▶ The task:
According to the thread on BUG #18545, which source file and line number does \errverbose report as the location of the error?

▶ Exercise passage:
'''

Thread: Re: BUG #18545: \dt breaks transaction, calling error when executed in SET SESSION AUTHORIZATION
Re: BUG #18545: \dt breaks transaction, calling error when executed in SET SESSION AUTHORIZATION
From
Justin Pryzby
Date:
This commit seems to trigger elog(), not reproducible in the parent commit. 6e086fa2e77 Allow parallel workers to cope with a newly-created session user ID. postgres=# SET min_parallel_table_scan_size=0; CLUSTER pg_attribute USING pg_attribute_relid_attnum_index; ERROR: pg_attribute catalog is missing 26 attribute(s) for relation OID 70321 postgres=# \errverbose ERROR: XX000: pg_attribute catalog is missing 26 attribute(s) for relation OID 70321 LOCATION: RelationBuildTupleDesc, relcache.c:658 This is not completely deterministic: postgres=# CLUSTER pg_attribute USING pg_attribute_relid_attnum_index; CLUSTER postgres=# CLUSTER pg_attribute USING pg_attribute_relid_attnum_index; CLUSTER postgres=# CLUSTER pg_attribute USING pg_attribute_relid_attnum_index; CLUSTER postgres=# CLUSTER pg_attribute USING pg_attribute_relid_attnum_index; CLUSTER postgres=# CLUSTER pg_attribute USING pg_attribute_relid_attnum_index; ERROR: pg_attribute catalog is missing 26 attribute(s) for relation OID 70391 But I think this will be reproducible in any database with a nontrivial number of attributes.

'''

▶ Dataset excerpt:
'''

"Ti 0.674 0.513 45.344", "Si -1.279 5.968 46.356", "Si -4.417 5.961 45.999", "Ti 6.714 5.964 48.174", "Ti -5.383 5.964 48.455", "Si 0.957 5.966 47.187", "Si 0.351 5.965 49.490", "Si -2.753 5.965 49.140", "Si 4.108 5.962 47.577", "Ti 0.708 0.521 51.285", "Ti -3.753 5.963 51.568", "Si 2.586 5.965 50.338", "Si 2.124 5.965 52.676", "Si -1.013 5.965 52.304", "Si 5.756 5.965 50.747", "Si 4.368 5.965 53.500", "Si -0.195 0.521 53.872", "Ti -2.646 7.778 45.061", "Ti 0.678 7.779 45.340", "Si -1.286 2.333 46.361", "Si 3.284 7.780 45.998", "Ti -0.986 7.780 48.173", "Ti 2.318 7.779 48.454", "Si 0.954 2.331 47.187", "Si 0.351 2.335 49.491", "Si -2.751 2.335 49.142", "Si -3.594 7.778 47.579", "Ti 0.706 7.779 51.285", "Ti 3.947 7.778 51.566", "Si 2.587 2.334 50.339", "Si 2.124 2.336 52.676", "Si -1.013 2.336 52.304", "Si -1.943 7.778 50.750", "Si -3.331 7.780 53.500", "Si -0.195 7.780 53.872"]}, "run_times": ["r²SCAN relaxation in our DFT code, 22 runs (230 to 231 atoms): 331 to 1,132 s each on 16 vCPUs (AMD EPYC, Intel Xeon).", "search of the dopant's sites with the learned potential PET-MAD (230 atoms): 1,121 s on 16 vCPUs (AMD EPYC).", "r²SCAN single point in our DFT code, 24 runs (2 to 230 atoms): 3 to 922 s each on 16 vCPUs (AMD EPYC).", "r²SCAN single point in our DFT code, 8 runs (230 to 460 atoms): 247 to 544 s each on 32 vCPUs (AMD EPYC).", "HSE06 single point in our DFT code, 6 runs (230 atoms): 305 to 538 s each on 60 vCPUs (AMD EPYC, Intel Xeon).", "HSE06 single point in our DFT code, 6 runs (230 atoms): 239 to 276 s each on 32 vCPUs (AMD EPYC).", "r²SCAN relaxation in our DFT code, 4 runs (460 atoms): 442 to 596 s each on 32 vCPUs (AMD EPYC).", "r²SCAN band edges of a bulk crystal in our DFT code, 2 runs (2 atoms): 5 s each on 16 vCPUs (AMD EPYC).", "HSE06 band edges of a bulk crystal in our DFT code (2 atoms): 7 s on 16 vCPUs (AMD EPYC)."]}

'''

▶ Written answer:
relcache.c:658